Predefined notebooks

Code notebooks, especially Python and R notebooks are very useful for interactive exploratory analysis, especially for kinds of analysis that are not directly available in DSS visual analysis functionalities.

DSS provides a template mechanism when creating Python or R notebooks. This helps you get started very quickly with an analysis, while still giving you the full freedom to modify the notebook to your own needs, or to go further.

This provides additional interactive analysis capabilities with very little to no code that you have to write.

DSS comes with 8 prebuilt notebooks for analyzing datasets:

  • Simple statistical analysis
    • Distribution analysis and statistical tests on a single numerical population
    • Distribution analysis and statistical tests on multiple population groups
    • Correlations between variables
  • Dimensionality reduction
    • PCA
    • High-dimensionality data visualization using t-SNE
  • Time series
    • Time series visualization and analytics
    • Time series forecasting
  • Topics modeling using NMF and LDA

Creating a notebook from a prebuilt template

From a dataset’s page or in the Flow, in the Actions menu, click on the Lab icon. Choose Notebooks > Predefined and choose the notebook to create.

Read carefully the instructions at the beginning of the notebook. Some notebooks are totally unattended, but for some notebooks, you’ll need to setup a few parameters. For example, on the distribution analysis notebook, you need to chose the variable to analyze.

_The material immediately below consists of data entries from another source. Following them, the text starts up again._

Estimates, from a fitted model

ML-estimated incompressibility [GPa]
MnRhSi: 146
Ta$_{3.2}$Hf$_{0.8}$Si$_5$: 190
P2Ir4O13: 181
Ge$_{0.8}$Sn$_{0.2}$: 70
MoCo$_4$: 223
NdCuAsO$_{0.98}$F$_{0.02}$: 103
AlS2N: 38.7
GeMo$_5$Ni$_2$: 252
AlIn4O8: 190
YSi$_{12}$Ru$_4$: 174
Y$_3$Al$_2$C: 82
Ga0.94Al0.06Sb: 56
BaNiSi$_2$O$_6$: 82
Sn$_5$Ag$_6$: 67
Cr$_{2.9}$B$_{0.1}$O$_4$: 213
Zn$_{0.9}$Fe$_{0.1}$Se: 62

According to ML-r²SCAN, Ti2AlFe3Si2Ge2 (space group P4/mmm) has a vib. free energy (600 K) of -93 meV atom⁻¹.
According to ML-r²SCAN, cubic Y2BeS4 (space group #227) has a vib. free energy (600 K) of -107 meV atom⁻¹.
At the ML-r²SCAN level, rhombohedral BaIrSi3O9 (space group #160) shows a vib. free energy (600 K) of -11 meV atom⁻¹.
According to ML-r2SCAN+rVV10, tetragonal Ga2SiTe (space group #122) has a vib. free energy (600 K) of -155 meV atom⁻¹.
At the ML-r²SCAN level, cubic La4Ag6O19 (space group #197) shows a vib. free energy (600 K) of -80 meV atom⁻¹.
At the ML-r²SCAN level, orthorhombic CaSr2CrN4 (space group #31) shows a vib. free energy (600 K) of -63 meV atom⁻¹.
According to ML-r2SCAN+rVV10, orthorhombic La4Bi3Te (space group #65) has a vib. free energy (600 K) of -248 meV atom⁻¹.
At the ML-r²SCAN level, Ba3Sm4O9 (space group C2/m) shows a vib. free energy (600 K) of -118 meV atom⁻¹.
At the ML-r²SCAN level, Al2Zn2Cu2SiTe4Se4 (space group P21/c) shows a vib. free energy (600 K) of -175 meV atom⁻¹.
At the ML-r²SCAN level, monoclinic K10Co4O9 (space group #12) shows a vib. free energy (600 K) of -135 meV atom⁻¹.
According to ML-r²SCAN, tetragonal RaMnPF (space group #129) has a vib. free energy (600 K) of -151 meV atom⁻¹.
At the ML-r2SCAN+rVV10 level, tetragonal ZnGa2Te4 (space group #82) shows a vib. free energy (600 K) of -205 meV atom⁻¹.
According to ML-r²SCAN, Y3O4At (space group Cmcm) has a vib. free energy (600 K) of -94 meV atom⁻¹.
According to ML-r2SCAN+rVV10, tetragonal Ag3Zn2La3Te8 (space group #81) has a vib. free energy (600 K) of -240 meV atom⁻¹.
According to ML-r²SCAN, HfCuGeS (space group P4/nmm) has a vib. free energy (600 K) of -145 meV atom⁻¹.
At the ML-r²SCAN level, monoclinic SrC2 (space group #15) shows a vib. free energy (600 K) of -82 meV atom⁻¹.
At the ML-r²SCAN level, orthorhombic RbDyHgTe3 (space group #63) shows a vib. free energy (600 K) of -270 meV atom⁻¹.
According to ML-r2SCAN+rVV10, orthorhombic SrLuCuS3 (space group #63) has a vib. free energy (600 K) of -154 meV atom⁻¹.
According to ML-r²SCAN, monoclinic Sr4MgO5 (space group #4) has a vib. free energy (600 K) of -99 meV atom⁻¹.
According to ML-r²SCAN, tetragonal ZrCuPtAs (space group #129) has a vib. free energy (600 K) of -181 meV atom⁻¹.
At the ML-r²SCAN level, Hf3Nb3B5 (space group P3121) shows a vib. free energy (600 K) of -54 meV atom⁻¹.
At the ML-r²SCAN level, monoclinic Sr2HoNbO6 (space group #14) shows a vib. free energy (600 K) of -81 meV atom⁻¹.
At the ML-r²SCAN level, half-Heusler ZrIrSb shows a vib. free energy (600 K) of -158 meV atom⁻¹.
At the ML-r²SCAN level, orthorhombic Cu2CdGeS4 (space group #31) shows a vib. free energy (600 K) of -142 meV atom⁻¹.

Pd2P (101) [I4/mmm, tetragonal] | ML-DFT (r2SCAN) | surface formation energy: 0.89 J/m²
amorphous SiO2/HfO2 with a mixed-oxide dipole layer (50% Ti, 50% Y) | ML-DFT (r2SCAN) (remark: a learned potential made the glass; this method failed a lab check; the HfO2 is largely crystalline) | Vth shift: -0.182 V
amorphous Al2O3 with a crystalline Ti3ScN4 overlayer | ML-DFT (r2SCAN) (remark: a learned potential made the glass) | unrelaxed work of separation: 1.25 J/m²
FrPr2CrS5 (101) [I4/mcm, tetragonal], from the bulk band edges | ML-DFT (r2SCAN) (remark: 4f levels left out) | valence band maximum below the vacuum level: 4.88 eV
CrCo3Pt8 [P6_222, hexagonal] | ML-DFT (r2SCAN) | bare plasma frequency ωpl: 3.80 eV
PbCoGe2O6 (001) [C2/c, monoclinic] | an ML model of the study of adsorption in HSE06+D4 (starting from r2SCAN's structures) | adsorption energy ΔE_Cl calculated with HSE06+D4: 0.15 eV
InAlSi2S6 [P1] | ML-r2SCAN+rVV10 (remark: without LO-TO splitting) | top zone-centre optical mode: 595 cm^-1
monolayer HfSe2 on Ru(10-10) | ML-r2SCAN+rVV10 with HSE06 band edges (remark: this method failed a lab check) | n-type SBH: 0.32 eV
YNiP3 [Cmmm, orthorhombic] | ML-DFT (r2SCAN) | orientation-averaged linear expansion coefficient α(300 K): 9.3 10⁻⁶/K
Ge3Bi2O9 [P63/m] | ML-r2SCAN+rVV10 | me*: 0.85 m0
laurionite-type strontium hydroxide iodide | ML-r2SCAN and r2SCAN+rVV10 | static relative permittivity: 7.7
zirconium disulphide [R-3m, rhombohedral], Al substitutional on Zr (Al_Zr), under the most favorable growth conditions for the defect | ML-r2SCAN+rVV10 with HSE06 band edges (remark: further charges may be stable) | defect formation energy at mid-gap: 1.12 eV
amorphous Al0.9Ta0.1O1.6/GaN heterojunction | ML-r2SCAN with hybrid band edges (remark: a learned potential made the glass; this method failed a lab check) | electron injection barrier: 2.61 eV
Ti2BeB [Amm2], (013) surface | ML-DFT (r2SCAN) | surface formation energy: 2.60 J/m²
Mn3RhAl4 [R-3c, rhombohedral] | ML-DFT (r2SCAN) | bare plasma frequency ωpl: 3.36 eV
NiH10P4O16 [P-1, triclinic] | ML-r2SCAN+U+rVV10 | estimated band-gap energy: 5.03 eV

The room-temperature ML-estimated lattice parameter c of Al<sub>2</sub>S<sub>9</sub>Cl<sub>6</sub> [I4<sub>1</sub>/a, No. 88] comes to 4.71 Angstrom.

Just to confirm, the room-temperature ML-estimated lattice constant c of MnFePO (P4/nmm) is 6.74 Angstrom.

* P63/mmc Zr(10-11) on P63/mmc ScGaO3(0001): ML-r2SCAN+rVV10 with HSE06 band edges (remark: this method failed a lab check) Schottky barrier to the conduction band 0.64 eV
* titanium monoxide (TiO) in Pm-3m, cubic, (221) face: ML-r²SCAN specific surface energy 0.99 J m-2
* nickel (Ni) in Pm-3n, cubic, dilute W dopant: ML-r²SCAN E_sol relative to the pure solute element 0.01 eV
* Hg0.125Mg0.875S0.1875Se0.5Te0.3125/CdTe0.625S0.375, pseudomorphic on ZnTe(001): ML-HSE06 + spin-orbit coupling (remark: this method failed a lab check) VBO (Hg0.125Mg0.875S0.1875Se0.5Te0.3125 relative to CdS0.375Te0.625) -0.69 eV
* cubic CdTe(110) on monoclinic InGa3N4(010) [wurtzite (11-20)]: ML-r2SCAN+rVV10 with HSE06 band edges VBO (CdTe relative to InGa3N4) 0.80 eV
* F-43m AlP(111)A on I4/mmm BaO2(001), fit 2: ML-r2SCAN+rVV10 (remark: this method failed a lab check) work of separation 1.59 J m-2
* Sr3Ga2P4 (strontium gallium phosphide) in C2/c, monoclinic, Li_Sr, in the growth that favours it most: ML-r2SCAN with HSE06 band edges (remark: further charges may be stable) formation energy for EF in the middle of the band gap 0.47 eV
* actinium trihydride (AcH3) in P63/m, hexagonal, (11-23) face: ML-r2SCAN+rVV10 specific surface energy 0.82 J m-2
* Ti2Pd3 on GaAs(001): ML-r2SCAN with HSE06 band edges (remark: this method failed a lab check) Schottky barrier to the conduction band 0.60 eV
* a-Al2O3/WV interface: ML-r²SCAN (remark: a learned potential made the glass; this method failed a lab check) effective work function (EWF) 3.94 eV
* P42/mbc SeO2(100) on F-43m GaSb(111)A: ML-r2SCAN+rVV10 (remark: this method failed a lab check) work of separation 0.76 J m-2
* AlIr7 intermetallic in P-6m2, hexagonal: ML-r²SCAN shear modulus G 164 GPa
* Pt(100)/ML h-BN junction: ML-r2SCAN+rVV10 with HSE06 band edges (remark: this method failed a lab check) Schottky barrier to the conduction band 3.86 eV
* LaScO3/BaSnO3 on BaHf0.25Sn0.75O3(001): an ML model of a dielectric-dependent hybrid + spin-orbit coupling (remark: this method failed a lab check) CBO (BaSnO3 relative to LaScO3) -3.52 eV
* Ca16Sn3Se3S18 in P63: ML-r²SCAN bulk elastic modulus 48.9 GPa
* FeIr3Zn2 intermetallic in P-6m2, hexagonal, (11-22) face: ML-GGA-PBEsol specific surface energy 2.27 J m-2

Creating your own prebuilt templates

You can create your own notebook templates that you or other users of your DSS instance can reuse. The templates that you create can also be distributed as a plugin.

  • Write your notebook in Jupyter (Python or R)
  • Download a copy as .ipynb of your notebook
  • Create a plugin as explained in Writing your own plugin
  • In the plugin content, add a folder resource/notebook-templates/TYPE/pre-built, where
    • TYPE is either standalone or dataset, depending on whether your template should be accessible when creating a notebook from a dataset, or from the “New notebook” button in the notebooks list
    • LANGUAGE is either python or r